▸ **Problem details**
According to the article on solar windows, what standard must all new buildings in the European Union meet by the end of 2020?

▸ **Supplied text**
Papakonstantinou is one of many who have dreamed of turning glass panels into photovoltaic modules that can be integrated directly into buildings, both for decoration and to look through. His lab is among many groups and companies developing widely differing approaches to solar windows; some are already installing them in buildings.
The appeal is, well, clear. Such windows would unobtrusively generate power for the building while allowing its occupants to peer out onto the street, enjoy natural light, or watch clouds pass overhead.
By 2020, 8.3 billion square meters of flat glass will be installed annually in new buildings worldwide, according to the Freedonia Group. That area, covered in standard solar panels in the ideal orientation, could produce more than a terawatt at peak output, and over one year it could generate some 2,190 terawatt-hours. That’s 9 percent of what the world’s annual electricity consumption was in 2016. Substituting this source of energy for coal in 2017 would have saved about 1.6 percent of carbon emissions from fossil fuels, industry, and changes in forestry and land use.
And powerful regulatory forces are now dragging solar windows and their environmental benefits into reality. A European Union directive requires all new buildings to meet a “nearly zero-energy” standard by the end of 2020. Japan, following the Fukushima Daiichi nuclear disaster, has gone further by requiring all new public buildings to be zero energy by 2020.
Solar windows will never be as efficient as conventional solar panels, because windows must of course remain at least partially transparent. But they can create an enormous network of small photovoltaic sources. And developers maintain that the money that the windows save on energy will repay the cost of installing them.
Already, the cost difference is pretty small, says Thomas Brown from the University of Rome, in Italy, who used to develop solar windows. Adding power-generating components to window materials could pay for itself in less than a decade, he says. And there are various technologies, each with different costs and features. Developments now under way will therefore determine whether this technology will take off and, if it does, which of the many approaches will dominate.

▸ **Data section**

{"formula": "rhombohedral CuIn₄S₈Sn", "sg": "R3m", "xc": "r²SCAN", "rms displacement of S along c at 298 K [angstrom]": 0.105, "rms displacement of S perpendicular to c at 298 K [angstrom]": 0.100}
{"formula": "monoclinic I₄PbSr₄", "sg": "C2/m", "xc": "r²SCAN+rVV10", "root-mean-square displacement of strontium atoms along a at 298 K [angstrom]": 0.145, "b-axis RMS displacement of Sr at 298 K [angstrom]": 0.132, "rms displacement of Sr along c at 298 K [angstrom]": 0.140, "root-mean-square displacement of lead atoms along a at 298 K [angstrom]": 0.135, "b-axis RMS displacement of Pb at 298 K [angstrom]": 0.115, "rms displacement of Pb along c at 298 K [angstrom]": 0.126}
{"formula": "trigonal AsMnO₆Zn", "sg": "P3̄1c", "xc": "r²SCAN+U", "rms displacement of O along c at 298 K [angstrom]": 0.083, "rms displacement of O perpendicular to c at 298 K [angstrom]": 0.075}
{"formula": "tetragonal Co₄Ni", "sg": "I4/m", "xc": "r²SCAN", "rms displacement of Co along c at 298 K [angstrom]": 0.068, "rms displacement of Co perpendicular to c at 298 K [angstrom]": 0.071, "rms displacement of Ni along c at 298 K [angstrom]": 0.069, "rms displacement of Ni perpendicular to c at 298 K [angstrom]": 0.070}
{"formula": "long-period superstructure epsilon-Cu₃Sn", "xc": "r²SCAN", "root-mean-square displacement of copper atoms along a at 298 K [angstrom]": 0.108, "b-axis RMS displacement of Cu at 298 K [angstrom]": 0.111, "rms displacement of Cu along c at 298 K [angstrom]": 0.091, "root-mean-square displacement of tin atoms along a at 298 K [angstrom]": 0.083, "b-axis RMS displacement of Sn at 298 K [angstrom]": 0.087, "rms displacement of Sn along c at 298 K [angstrom]": 0.088}
{"formula": "trigonal CDy₂N₂O₂", "sg": "P3̄m1", "xc": "r²SCAN", "rms displacement of N along c at 298 K [angstrom]": 0.074, "rms displacement of N perpendicular to c at 298 K [angstrom]": 0.109}
{"formula": "NiCrTiS4", "sg": "Imma", "xc": "r²SCAN", "root-mean-square displacement of titanium atoms along a at 298 K [angstrom]": 0.110, "b-axis RMS displacement of Ti at 298 K [angstrom]": 0.088, "rms displacement of Ti along c at 298 K [angstrom]": 0.100, "root-mean-square displacement of sulfur atoms along a at 298 K [angstrom]": 0.080, "b-axis RMS displacement of S at 298 K [angstrom]": 0.078, "rms displacement of S along c at 298 K [angstrom]": 0.084}
{"formula": "Ru4Al3B2", "sg": "P4/mmm", "xc": "r²SCAN", "rms displacement of Ru along c at 298 K [angstrom]": 0.051, "rms displacement of Ru perpendicular to c at 298 K [angstrom]": 0.055, "rms displacement of Al along c at 298 K [angstrom]": 0.069, "rms displacement of Al perpendicular to c at 298 K [angstrom]": 0.066, "rms displacement of B along c at 298 K [angstrom]": 0.065, "rms displacement of B perpendicular to c at 298 K [angstrom]": 0.073}
{"formula": "triclinic LiO₉P₃Pb", "sg": "P1̄", "xc": "r²SCAN", "root-mean-square displacement of phosphorus atoms along a at 298 K [angstrom]": 0.077, "b-axis RMS displacement of P at 298 K [angstrom]": 0.092, "rms displacement of P along c at 298 K [angstrom]": 0.090, "root-mean-square displacement of oxygen atoms along a at 298 K [angstrom]": 0.109, "b-axis RMS displacement of O at 298 K [angstrom]": 0.122, "rms displacement of O along c at 298 K [angstrom]": 0.116}
{"formula": "hexagonal Cl₉Cs₃V₂", "sg": "P6₃/mmc", "xc": "r²SCAN+U+rVV10", "rms displacement of Cs along c at 298 K [angstrom]": 0.163, "rms displacement of Cs perpendicular to c at 298 K [angstrom]": 0.153, "rms displacement of V along c at 298 K [angstrom]": 0.127, "rms displacement of V perpendicular to c at 298 K [angstrom]": 0.130, "rms displacement of Cl along c at 298 K [angstrom]": 0.153, "rms displacement of Cl perpendicular to c at 298 K [angstrom]": 0.148}
{"formula": "rhombohedral NaS₂Sm", "sg": "R3̄m", "xc": "r²SCAN", "rms displacement of Na along c at 298 K [angstrom]": 0.125, "rms displacement of Na perpendicular to c at 298 K [angstrom]": 0.141, "rms displacement of Sm along c at 298 K [angstrom]": 0.102, "rms displacement of Sm perpendicular to c at 298 K [angstrom]": 0.080, "rms displacement of S along c at 298 K [angstrom]": 0.096, "rms displacement of S perpendicular to c at 298 K [angstrom]": 0.090}
{"formula": "trigonal MgMnO₆Te", "sg": "P3̄1c", "xc": "r²SCAN+U", "rms displacement of O along c at 298 K [angstrom]": 0.074, "rms displacement of O perpendicular to c at 298 K [angstrom]": 0.070}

Calculated properties

According to SevenNet-l3i5 (machine-learned potential), N7NbTi4Zr2 [Immm, orthorhombic] has an enthalpy of formation of -1.59 eV/atom.

According to r2SCANh, a neutral Se vacancy (next to 4 Hg) in Cd3Hg3S4Se2 [P3m1] (36-atom cell) (remark: doubtful) has a calculated largest eigenvalue gap in the neighborhood of the Fermi level of 1.388 eV.

At the DFT (r2SCAN) level, Ti5Co3 [P63/mcm] shows a near-Fermi-level density of states (DOS, window half-width ≈ 0.4 eV) of 1.062 states/eV per atom.

At the DFT (r2SCAN) level, Hf substituting for Y (Hf(Y)) (next to 2 C and 1 N) in C3NY8 [R-3m, rhombohedral] (x_Hf = 12.5%) shows a lattice constant a of 7.088 Å, a c-axis length of 17.84 Å, a mean dopant–neighbour distance over the 3 closest atoms of 2.202 Å and a change in average atomic volume of -4.231 %.

According to DFT (r2SCAN), Te substituting for Br (Te(Br)) (23-fold site) in Br2H12Sr7 [P-6, hexagonal] (substituted fraction x = 1/4) has a total spin magnetic moment of the cell of 1 μ_B and a max. atomic spin moment ms of 0.432 μ_B.

According to DFT (r2SCAN), NiV8 [I4/mmm, tetragonal] has an atomic volume of 12.9 Å^3/atom.

At the DFT-PBEsol level, a neutral P-site vacancy (v(P)) in F2MnO8P2V [P-1, triclinic] (28-atom cell, chemical potentials of the pure elements) shows an energy of formation of 9.68 eV.

At the DFT (r2SCAN) level, the (100) surface plane of CrGeO4 [I4_1md, tetragonal] (9.3 Å thick film) shows a total magnetic moment per atom of 0.33 Bohr magnetons per atom.

At the hybrid DFT (HSE06) level, a neutral Sn antisite on the Pd site (Sn(Pd)) (site 1 of 3) in CuNiPd4Sn2 [Pmmm, orthorhombic] (32-atom cell, chemical potentials of the pure elements) (remark: doubtful: it includes the strain energy of another functional's geometry) shows an energy of formation of 1.56 eV.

▸ **Response to this task**
A "nearly zero-energy" standard.